From: Rakesh Bhandari (rakeshb@STANFORD.EDU)
Date: Fri Nov 14 2003 - 11:51:11 EST


Ajit wrote

>
>Well! If you are referring to Sraffa's book, then, of
>course, Sraffa is not developing any causal theory
>there. The function of his book is to show that the
>neoclassical supply function, which is built on a
>supposed causal relation between prices and methods of
>production is illegitimate.

So capital is not a factor with a price but an index of
a conflictual social relation?


>  But this does not mean
>that Sraffa is saying that there cannot be any causal
>theory of change.

But are you saying that or implying that below?
Confused here. I thought you were chiding Michael L for not having
a causal theory but then you seem to suggest that attribution of
causes is superstitious?



>  But you should keep it in mind that
>Hume's empiricist philosophy rejected any
>philosophical basis to causality. For Hume causality
>is nothing but a belief or habit of mind. Hume's
>challenge on causation has never been answered. All
>Kant could do is to make the relationship of cause and
>effect a priori. From a logical perspective,
>Wittgenstein in the Tractatus declared that
>'Superstition is nothing but a belief in causal
>nexus'.


On a more ontological level Lewontin seems correct that the states
and motions of living organisms are the consequence of many
intersecting causal pathways, thereby making it unusual that normal
variation in any one of these pathways has a strong effect on the
outcome.
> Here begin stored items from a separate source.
Computed values

[r²SCAN] cubic sodium tungsten bronze (WNaO3), (211) slab: surface energy σ = 1.4 J m⁻²
[AFQMC on cohesion (against r2SCAN)] BeSnN2 in I-42d: cohesive energy correction ΔE_coh from AFQMC = 0.04 eV per atom
[r²SCAN] Mg3Ca4H14 in No. 189, (20-21) slab: surface energy σ = 0.7 J m⁻²
[r²SCAN] Sr2TeCl2 in P-3m1, (0001) surface: ionisation energy = 5.6 eV
[r²SCAN] Al3Y5C4 in No. 127, (310) slab: surface energy σ = 1.6 J m⁻²
[r²SCAN] WCaBa2O6 in No. 87: E_f = -3.1 eV per atom
[r²SCAN] Cu3AsO4 in No. 121: volume = 12 Å³ per atom
[r²SCAN] VZn2O4 in No. 91, (110) slab: ionisation energy = 4.6 eV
Calculated properties

Within PET-OMAD-S (machine-learned potential), ZnInAlSe3S (#1) is found to have a polycrystalline shear modulus in the Voigt-Reuss-Hill approximation of 21.30 GPa, a Young's modulus (Voigt–Reuss–Hill average) of 53.71 GPa, a highest phonon frequency at q = 0 for the cell used in the calculation of 409.4 cm⁻¹, an energy relative to the composition-weighted average of ZnInAlS4 and ZnInAlSe4 in their I-4 forms of 2.675 meV atom⁻¹, a VRH Poisson's ratio of 0.261 and a longitudinal sound speed in the polycrystalline material of 3.775 km s⁻¹.
Within MACE-MPA-0 (machine-learned potential), YInN2 (#122) is found to have a polycrystalline shear modulus in the Voigt-Reuss-Hill approximation of 30.74 GPa, a Young's modulus (Voigt–Reuss–Hill average) of 83.76 GPa, an elastic stiffness c11 of 123.6 GPa, an elastic stiffness c12 of 85.06 GPa, an elastic stiffness c13 of 92.68 GPa and an elastic stiffness c33 of 124.5 GPa.
Within SevenNet-l3i5 (machine-learned potential), SrTiP2O8 (P-3) is found to have a polycrystalline shear modulus in the Voigt-Reuss-Hill approximation of 20.32 GPa, a Young's modulus (Voigt–Reuss–Hill average) of 52.38 GPa, a VRH Poisson's ratio of 0.289, a longitudinal sound speed in the polycrystalline material of 4.487 km s⁻¹, a transverse sound velocity v_t of the polycrystalline aggregate of 2.445 km s⁻¹ and a Debye temperature from elastic constants of 343.1 K.
Y5Ta2O12 (#12) was studied in PBEsol, where its polycrystalline shear modulus in the Voigt-Reuss-Hill approximation equals 72.23 GPa, its Young's modulus (Voigt–Reuss–Hill average) equals 188.9 GPa, its highest phonon frequency at q = 0 for the cell used in the calculation equals 759.7 cm⁻¹, its VRH Poisson's ratio equals 0.308, its longitudinal sound speed in the polycrystalline material equals 6.270 km s⁻¹ and its transverse sound velocity v_t of the polycrystalline aggregate equals 3.304 km s⁻¹.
Computed values

## monoclinic BaIrO3 (space group C2/m, no. 12), Cu dopant on an Ir site (Cu_Ir) (site 2 of 4), 1 in 6
r²SCAN+rVV10 results
remark: doubtful: it includes the strain energy of another functional's geometry
substitution energy E_sub: 0.22 eV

Calculated properties

Crystal, Symmetry, Method, Result
VAg2RbO4, I-42m, DFT (r2SCAN), theoretical band-gap energy 1.74 eV
NiCoFeMn2, Cmmm, DFT (r2SCAN), formation energy from the elements -0.16 eV/atom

Simulation summary

BiPdSbO6 (P312) by Boltzmann equation in r²SCAN → share of the lattice thermal conductivity that is tunnelling between modes at 300 K by the Boltzmann equation in r2SCAN 2.86 %, ratio of the best direction's lattice thermal conductivity to the worst's at 300 K by the Boltzmann equation in r2SCAN 1.31, lattice thermal conductivity in its worst direction at 300 K by the Boltzmann equation in r2SCAN 5.86 W/(m K), mean width of the phonons, as a share of their frequency, at 300 K by the Boltzmann equation in r2SCAN 1.00 %, mean lattice thermal conductivity at 300 K by the Boltzmann equation in r2SCAN 7.07 W/(m K)
Zr₅ScN₆ (C2/m) by r²SCAN → phonon-limited resistivity at 300 K along the best direction in r2SCAN 15.98 μΩ cm
K2Mg2O3 (P21/c) by r²SCAN → shear modulus 38 GPa, Young's modulus 97 GPa
Sn₂Cu₅ (Cmcm) by r²SCAN → volume 15.1 Å³ per atom
K₂Se₂O₇ (C2/c) by HSE06+D3 → calculated band gap 5.55 eV
GaGeO₃ (P-31m) by r²SCAN → lattice thermal conductivity along a at 300 K by the Boltzmann equation in r2SCAN 30.03 W/(m K), lattice thermal conductivity along b at 300 K by the Boltzmann equation in r2SCAN 30.03 W/(m K), lattice thermal conductivity along c at 300 K by the Boltzmann equation in r2SCAN 20.13 W/(m K), free path beyond which half of the heat is carried at 300 K by the Boltzmann equation in r2SCAN 184.5 nm, mean lattice thermal conductivity with one isotope of each element at 300 K by the Boltzmann equation in r2SCAN 27.27 W/(m K), share of the heat-carrying phonons' scattering that is by four-phonon collisions at 300 K by the Boltzmann equation in r2SCAN 2.9 %
CdMg₃Te₄ (P-4m2) by r²SCAN+rVV10, at 300 K with vibrations → volume at 300 K with vibrations by r2SCAN 33.87 Å³ per atom
Pb₄NaS₅ (Immm) by r²SCAN+rVV10 → density 6.76 g/cm³, energy above competing phases 11 meV/atom, cohesive energy 3.62 eV/atom, states at Fermi level 0.36 per eV per atom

Given the multiplicity of causal chains, all of weak
individual influence in their normal condition,  it is difficult to
ascribe a cause to some effect since putative cause and its effect
will not likely seen to vary together.




>Mathematical logic does not admit of
>causality. Because no causal proposition can be made
>with certainty.




You are not counting as a piece of mathematical logic or as truly
causal those statistical theories of causality as developed in
thermodynamics, quantum mechanics, Pearsonian regressions, etc?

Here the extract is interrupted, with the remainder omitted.